Morning Bullet Points - 09/05/2017



  • Markets trading higher overnight led by strength in the soybeans/wheat.
  • Friday’s CFTC report showed managed funds as net sellers of 47,000 corn to push the net short to 64,900, net sellers of 5,000 soybeans to push the net short to 28,000, and net sellers of 11,000 wheat to push the net short to 77,500.  The selling in corn and wheat was greater than expected.
  • Crop ratings expected to drop modestly today, but they do not matter.
  • Private crop estimates continuing to work higher to align with the USDA’s numbers.
  • Market feels like it may be waiting for more harvest data.  Early yields in the south have been impressive.
  • USDA September report will be out a week from today at 11am CST.
  • Corn technically put in a big reversal last week, and has been able to hold onto most of the gains.  Dec. has support at 3.55 and overhead resistance near 3.70.
  • Soybeans technically are hitting moving average resistance near 9.60.  Support at 9.30 and next resistance above here at 9.80.
  • Wheat continuing to find buyers on pull-backs.  There is support at 4.40 and resistance 4.60.
  • USDA reported 136,000 MT of soybeans to China for 2017/18.
  • USDA reported 143,600 MT of corn to Mexico for 2017/18.


  • Most of the Midwest remains dry for the next two weeks.
  • Cool temperatures are seen this week, although no major frost threats.  More normal temperatures return in the 6-10 and 11-15 periods.

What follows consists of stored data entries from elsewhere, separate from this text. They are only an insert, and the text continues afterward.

Calculated properties

Compound  Symmetry  Case  Theory  Result  observed
rock-salt vanadium monoxide  -  -  RPBE  average volume per atom 9.9 Å^3/atom  volume = 8.74 Å³/atom (diffraction)
YCl3  C2/m  -  PET-OMat (a learned potential that was trained on PBE), at its own relaxed structure and not DFT's  average volume per atom 35.8 Å^3/atom  volume = 31.05 Å³/atom (diffraction)
Au3Hf  Pmmn  -  optB88-vdW  length of lattice vector a 4.847 Å; cell parameter along the b axis 6.119 Å; unit-cell edge length c 4.942 Å  -
potassium tungstate  C2/m  -  vdW-DF3-opt2  average volume per atom 18.0 Å^3/atom  volume = 18.36 Å³/atom (diffraction)
zinc monoarsenide  Pbca  -  optB86b-vdW  formation energy from the elements -0.13 eV/atom  -
Yb-211 (CuYb2BaO5)  -  -  r2SCAN+D3  length of lattice vector a 11.987 Å; cell parameter along the b axis 5.578 Å; unit-cell edge length c 7.044 Å  a = 12.065, b = 5.615, c = 7.057 Å (diffraction, on the paper's own axes)
LaSbS2Br2  P21/c  -  vdW-DF2  average volume per atom 31.7 Å^3/atom  volume = 28.48 Å³/atom (diffraction)
Cu4KAsS4  P21  r²SCAN-relaxed geometry  HSE06 with spin-orbit coupling  computed E_gap 2.23 eV  -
Simulation summary

| crystal | symmetry | case | method | calculated band gap Eg [eV] | lab value |
|---|---|---|---|---|---|
| K2RbScI6 | R3 | on the lattice of K2RbYI6 | GGA-PBEsol | 2.65 | - |
| In5ScN6 | P31m | - | evGW@r²SCAN | 1.31 | - |
| K4IBrCl2F4 | Amm2 | -4.5% biaxial strain in the (001) plane | HSE | 3.20 | - |
| SrCaYAgSe4 | P2/m | -0.8% biaxial strain in the (001) plane | HSE | 1.76 | - |
| Cs4PdPtH4 | Cmmm | - | SCAN0 | 2.74 | - |
| Hf3Se2 | I4/mmm | - | HSE06+D3(BJ) | 0.00 | - |
| Al3PAsSb | C222 | -3% uniaxial strain along [010], other dimensions held | B3PW91 | 1.97 | - |
| delafossite AgAlO2 | R-3m | +0.5% biaxial strain in the (0001) plane | LAK | 1.93 | unstrained AgAlO2 (3-layer polytype, R-3m): band gap = 3.2 eV (powder, diffuse reflectance) |
| Ge3H12GaN | R3m | - | HSE06+D3 | 5.48 | - |
| L1₂-ordered Pt3Ag | - | +1.6% biaxial strain in the (001) plane | SCAN | 0.00 | - |
| Sc3C | R-3c | - | HSE | 0.00 | - |
| Mg2CdZnTe4 | Pmm2 | - | HSE | 2.37 | - |
| Sr2Cr3As2O2 | I-4m2 | -3% biaxial strain in the (001) plane | HSE | 0.00 | - |
| Al6As5Sb | Pmm2 | on the lattice of Ga6As5Sb | r²SCAN | 1.17 | - |
| Ga2AlBP4 | P3m1 | - | TPSSh | 1.36 | - |
| LT-TiPtGe | - | +1.6% biaxial strain in the (001) plane, other dimensions held | PBEsol+SOC | 0.62 | - |
| GaB4N3P2 | Imm2 | - | HSE | 1.80 | - |
| Sr2CdSb2 | Cmc2_1 | -1% uniaxial strain along [001] | HSE | 1.22 | - |
| MnAu7 | I4/mmm | on the lattice of MnPt7 | PBEsol+DMFT | 0.00 | - |
| Al2PAs | I-42d | - | r²SCAN | 1.83 | - |
| MgZnS2 | I-42d | at 1 GPa | DD-r²SCANH | 4.87 | - |
| Mg2PtCu | Fm-3m | - | HSE | 0.00 | - |
| BaLaGa2Ge2 | P-3m1 | - | SCAN+rVV10 | 0.00 | - |
| L12 Pt3Pb | - | - | sX-LDA | 0.00 | - |
| SrCdBiF | P4/nmm | -1% uniaxial strain along [110] | HSE | 0.89 | - |
| CsLi2Br3 | P-4m2 | - | HSE | 5.77 | - |
| Cu2InAlTeSe3 | P1 | - | HSE12s | 1.57 | - |
| Ruddlesden-Popper Ba2ZrO4 | - | +6.75% shear strain between [110] and [001] | HSE | 4.60 | - |
| HfZr2TiN4 | Pmm2 | - | rev-vdW-DF2 | 0.00 | - |
| CaVSb2 | R3m | - | PBEsol+DMFT | 0.00 | - |
| Cr2MoVN4 | P3m1 | +2.4% biaxial strain in the (0001) plane, other dimensions held | HSEsol+SOC | 0.00 | - |
| antiperovskite Ca3SnO | Pm-3m | +0.75% biaxial strain in the (110) plane | HSE | 0.38 | - |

  • Corn looks to have put in a low last week with the nearby contract stopping its drop at major long-term support at 3.30.  There is not a lot of resistance for another 10-15 cents higher, so I think pullbacks will be small and buyers may be forced to chase it higher until Dec. gets to 3.70.  Fundamentally, not much is likely to change until we see the USDA report a week from today.
  • Soybeans are working higher on a cool and dry finish to the crop.  There is not much resistance until Nov. gets to 9.80, and it’s not like we are anywhere close to prices in soybeans where end-users are likely to step back on usage.  With the funds short, any hint of a drop in national yield will keep a firm bid under the market.
  • Wheat also looks to have put in a low.  The market is overbought after the recent gains, so be careful chasing higher at this point.  However, I do not think this is a good time to be selling wheat with issues in Australia’s eastern belt.


Fun Fact of the Day: Greenland Ranch, California, with 134°F on July 10, 1913, holds the record for the highest temperature ever officially recorded in the United States. This station is located in barren Death Valley which is about 140 mi long and 4–16 mi wide and runs north and south in southeastern California and southwestern Nevada.